Supplied text:
And I heard a speaker. I wish I could reference him. I feel bad that I can't remember. He made a reference about when we teach children about low-hanging fruit meaning here's what's available to you, here's what you can reach, here's what you can grasp they will grasp, always for the low-hanging fruit. But when you teach a child what is possible, they might reach for the top of the tree. And I wonder how many times I just reached for the nearest low-hanging fruit Because, a I thought that's what I deserved. B I thought that's the only thing I could get. And C I thought this is as far as my reach will go and I better get that fruit If I'm going to get any at all, I guess.

Speaker 1:

I better get that fruit. So for me, I think, when I look back on it, I wonder would I have been able to become more, would I have achieved something more? High school would not have been such a struggle for me educationally, administratively and therefore I could have excelled at certain things in school, from a standpoint of grades and acumen, that I didn't achieve, Mainly because I was so distracted by all the other things that I was dealing with. So then, when I go on to college, I don't have good grades, I can't get as much, I don't get into good schools. All of those things I feel like could have been impacted and might have been different had I had less abuse to deal with and less distraction in my energy to navigating the minefield.

Task to carry out:
Use the passage about low-hanging fruit to answer these short questions.
(a) According to the speaker who was heard, what might a child reach for when taught what is possible?
(b) What kind of grades does the narrator report having when going on to college?
(c) What two things does the narrator wish there had been less of, in the last sentence?

Dataset records:
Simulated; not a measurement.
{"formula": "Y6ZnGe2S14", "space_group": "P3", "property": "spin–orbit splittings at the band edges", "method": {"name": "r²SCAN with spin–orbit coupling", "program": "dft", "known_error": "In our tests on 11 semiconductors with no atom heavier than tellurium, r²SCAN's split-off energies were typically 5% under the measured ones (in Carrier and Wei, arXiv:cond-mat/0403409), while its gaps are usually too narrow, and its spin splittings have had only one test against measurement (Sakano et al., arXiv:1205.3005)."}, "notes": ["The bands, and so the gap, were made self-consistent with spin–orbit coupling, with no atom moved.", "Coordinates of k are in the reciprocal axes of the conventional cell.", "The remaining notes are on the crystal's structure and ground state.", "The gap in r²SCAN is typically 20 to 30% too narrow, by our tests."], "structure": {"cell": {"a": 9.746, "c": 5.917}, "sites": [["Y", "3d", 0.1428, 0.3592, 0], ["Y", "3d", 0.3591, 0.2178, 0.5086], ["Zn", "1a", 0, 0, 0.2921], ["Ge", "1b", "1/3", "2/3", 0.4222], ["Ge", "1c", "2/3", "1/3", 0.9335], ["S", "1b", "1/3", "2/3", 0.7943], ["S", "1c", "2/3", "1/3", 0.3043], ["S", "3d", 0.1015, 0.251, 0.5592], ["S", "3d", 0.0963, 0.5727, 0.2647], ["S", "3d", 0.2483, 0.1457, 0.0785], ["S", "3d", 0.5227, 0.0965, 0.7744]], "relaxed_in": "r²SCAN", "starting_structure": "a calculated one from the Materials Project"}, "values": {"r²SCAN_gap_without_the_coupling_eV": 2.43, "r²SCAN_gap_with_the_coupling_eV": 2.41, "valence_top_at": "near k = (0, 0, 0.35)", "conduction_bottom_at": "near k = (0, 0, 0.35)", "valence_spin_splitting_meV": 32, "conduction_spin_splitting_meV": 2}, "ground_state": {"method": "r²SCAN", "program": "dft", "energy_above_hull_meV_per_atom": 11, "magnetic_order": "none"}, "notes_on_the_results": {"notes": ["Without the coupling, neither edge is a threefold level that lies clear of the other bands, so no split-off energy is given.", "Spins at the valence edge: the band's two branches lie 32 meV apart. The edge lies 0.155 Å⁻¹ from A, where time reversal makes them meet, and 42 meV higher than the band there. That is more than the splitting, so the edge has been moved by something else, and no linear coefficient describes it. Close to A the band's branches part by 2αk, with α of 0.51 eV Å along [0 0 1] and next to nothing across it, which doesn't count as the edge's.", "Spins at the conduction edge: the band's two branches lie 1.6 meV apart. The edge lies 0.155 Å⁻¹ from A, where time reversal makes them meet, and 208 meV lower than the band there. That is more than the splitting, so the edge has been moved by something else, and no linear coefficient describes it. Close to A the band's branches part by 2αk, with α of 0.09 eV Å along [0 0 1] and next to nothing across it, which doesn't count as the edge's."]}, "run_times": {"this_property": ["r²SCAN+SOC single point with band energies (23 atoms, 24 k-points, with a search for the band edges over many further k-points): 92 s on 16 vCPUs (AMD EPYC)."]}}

---

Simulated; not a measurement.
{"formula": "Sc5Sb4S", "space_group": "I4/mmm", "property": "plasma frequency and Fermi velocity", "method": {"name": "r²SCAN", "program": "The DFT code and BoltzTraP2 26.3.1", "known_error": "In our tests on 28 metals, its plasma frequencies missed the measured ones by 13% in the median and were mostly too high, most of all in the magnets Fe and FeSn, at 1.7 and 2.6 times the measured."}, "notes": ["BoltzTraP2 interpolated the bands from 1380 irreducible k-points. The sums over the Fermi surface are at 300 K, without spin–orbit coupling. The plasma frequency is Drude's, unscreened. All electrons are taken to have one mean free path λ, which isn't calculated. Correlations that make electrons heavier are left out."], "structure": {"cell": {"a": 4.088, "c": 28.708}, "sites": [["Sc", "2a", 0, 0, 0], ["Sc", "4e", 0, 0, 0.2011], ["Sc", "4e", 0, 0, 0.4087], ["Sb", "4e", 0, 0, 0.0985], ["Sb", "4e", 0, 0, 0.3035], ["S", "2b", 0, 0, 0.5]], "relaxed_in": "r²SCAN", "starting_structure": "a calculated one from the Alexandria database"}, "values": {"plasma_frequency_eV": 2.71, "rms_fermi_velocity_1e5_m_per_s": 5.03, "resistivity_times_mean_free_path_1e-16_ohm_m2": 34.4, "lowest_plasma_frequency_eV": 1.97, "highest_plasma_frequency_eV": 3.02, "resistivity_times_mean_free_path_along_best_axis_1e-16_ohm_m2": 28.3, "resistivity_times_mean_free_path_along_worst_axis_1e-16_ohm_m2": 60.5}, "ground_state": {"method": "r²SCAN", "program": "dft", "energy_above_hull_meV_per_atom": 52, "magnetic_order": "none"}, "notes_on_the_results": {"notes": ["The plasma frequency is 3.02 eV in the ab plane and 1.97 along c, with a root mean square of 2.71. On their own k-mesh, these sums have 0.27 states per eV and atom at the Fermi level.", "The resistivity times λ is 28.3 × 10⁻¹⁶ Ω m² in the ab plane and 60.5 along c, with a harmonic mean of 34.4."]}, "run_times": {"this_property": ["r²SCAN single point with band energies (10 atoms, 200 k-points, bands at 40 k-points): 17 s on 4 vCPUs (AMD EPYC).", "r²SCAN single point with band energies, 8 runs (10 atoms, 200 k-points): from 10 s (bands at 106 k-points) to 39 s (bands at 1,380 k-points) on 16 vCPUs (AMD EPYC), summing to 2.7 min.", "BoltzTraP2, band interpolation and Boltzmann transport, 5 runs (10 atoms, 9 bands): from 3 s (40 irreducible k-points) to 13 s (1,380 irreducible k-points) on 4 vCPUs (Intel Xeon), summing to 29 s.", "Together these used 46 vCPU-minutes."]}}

---

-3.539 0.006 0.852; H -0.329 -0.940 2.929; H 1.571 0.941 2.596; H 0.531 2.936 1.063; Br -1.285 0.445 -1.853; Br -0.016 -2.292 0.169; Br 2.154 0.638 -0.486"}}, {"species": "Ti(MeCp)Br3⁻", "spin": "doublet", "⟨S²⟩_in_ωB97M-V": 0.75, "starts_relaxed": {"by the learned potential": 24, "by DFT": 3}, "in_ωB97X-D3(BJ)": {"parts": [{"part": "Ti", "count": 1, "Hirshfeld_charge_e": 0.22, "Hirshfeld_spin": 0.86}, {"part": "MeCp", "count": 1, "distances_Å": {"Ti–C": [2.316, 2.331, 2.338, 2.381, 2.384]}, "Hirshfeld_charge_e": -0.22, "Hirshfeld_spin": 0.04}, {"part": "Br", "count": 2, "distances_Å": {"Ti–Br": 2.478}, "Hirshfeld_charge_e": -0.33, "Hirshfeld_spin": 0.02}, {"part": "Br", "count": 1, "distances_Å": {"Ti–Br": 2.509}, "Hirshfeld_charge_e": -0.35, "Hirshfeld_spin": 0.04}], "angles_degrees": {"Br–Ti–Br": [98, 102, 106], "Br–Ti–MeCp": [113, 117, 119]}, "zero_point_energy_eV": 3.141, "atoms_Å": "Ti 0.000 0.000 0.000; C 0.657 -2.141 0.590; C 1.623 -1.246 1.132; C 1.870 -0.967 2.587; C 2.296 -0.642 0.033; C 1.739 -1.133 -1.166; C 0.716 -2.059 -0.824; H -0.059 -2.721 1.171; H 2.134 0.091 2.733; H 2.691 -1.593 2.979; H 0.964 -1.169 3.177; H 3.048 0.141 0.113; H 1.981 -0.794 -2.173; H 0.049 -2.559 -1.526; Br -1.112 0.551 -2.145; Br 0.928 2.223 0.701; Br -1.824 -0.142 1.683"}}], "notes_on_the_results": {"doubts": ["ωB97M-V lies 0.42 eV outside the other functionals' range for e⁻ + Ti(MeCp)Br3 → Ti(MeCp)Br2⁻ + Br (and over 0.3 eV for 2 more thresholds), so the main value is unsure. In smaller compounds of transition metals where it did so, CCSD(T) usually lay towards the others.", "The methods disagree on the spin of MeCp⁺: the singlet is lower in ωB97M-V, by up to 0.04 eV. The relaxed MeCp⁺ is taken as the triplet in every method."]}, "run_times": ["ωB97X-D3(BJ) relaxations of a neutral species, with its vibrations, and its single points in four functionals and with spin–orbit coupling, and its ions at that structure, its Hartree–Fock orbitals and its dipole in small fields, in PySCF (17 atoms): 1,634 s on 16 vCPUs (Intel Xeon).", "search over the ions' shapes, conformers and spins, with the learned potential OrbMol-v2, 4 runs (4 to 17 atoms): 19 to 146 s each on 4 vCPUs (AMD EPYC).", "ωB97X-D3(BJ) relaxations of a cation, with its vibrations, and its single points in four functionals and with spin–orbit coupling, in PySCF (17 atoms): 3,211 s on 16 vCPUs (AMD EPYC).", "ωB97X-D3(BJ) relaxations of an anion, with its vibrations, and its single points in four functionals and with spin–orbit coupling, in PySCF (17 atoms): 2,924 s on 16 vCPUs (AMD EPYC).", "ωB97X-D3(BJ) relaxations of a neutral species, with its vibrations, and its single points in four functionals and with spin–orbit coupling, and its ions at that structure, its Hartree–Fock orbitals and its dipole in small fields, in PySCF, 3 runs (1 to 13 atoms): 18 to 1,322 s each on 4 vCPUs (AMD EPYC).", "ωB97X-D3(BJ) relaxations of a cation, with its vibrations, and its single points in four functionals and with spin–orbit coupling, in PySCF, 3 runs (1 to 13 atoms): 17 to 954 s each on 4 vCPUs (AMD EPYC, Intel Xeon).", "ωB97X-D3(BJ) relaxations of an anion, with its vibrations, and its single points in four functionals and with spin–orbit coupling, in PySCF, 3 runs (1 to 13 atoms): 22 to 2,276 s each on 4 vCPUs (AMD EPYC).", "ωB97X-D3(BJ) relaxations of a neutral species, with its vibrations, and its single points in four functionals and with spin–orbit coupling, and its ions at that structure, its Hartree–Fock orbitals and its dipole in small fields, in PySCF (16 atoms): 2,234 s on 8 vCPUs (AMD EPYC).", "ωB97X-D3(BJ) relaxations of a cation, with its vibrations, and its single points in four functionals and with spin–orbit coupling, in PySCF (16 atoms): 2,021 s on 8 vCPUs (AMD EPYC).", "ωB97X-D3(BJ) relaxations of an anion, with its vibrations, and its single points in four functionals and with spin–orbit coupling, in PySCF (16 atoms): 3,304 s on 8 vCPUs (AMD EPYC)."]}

Result for this task:
(a) The top of the tree.
(b) Grades that were not good.
(c) Abuse to deal with, and distraction in the narrator's energy to navigating the minefield.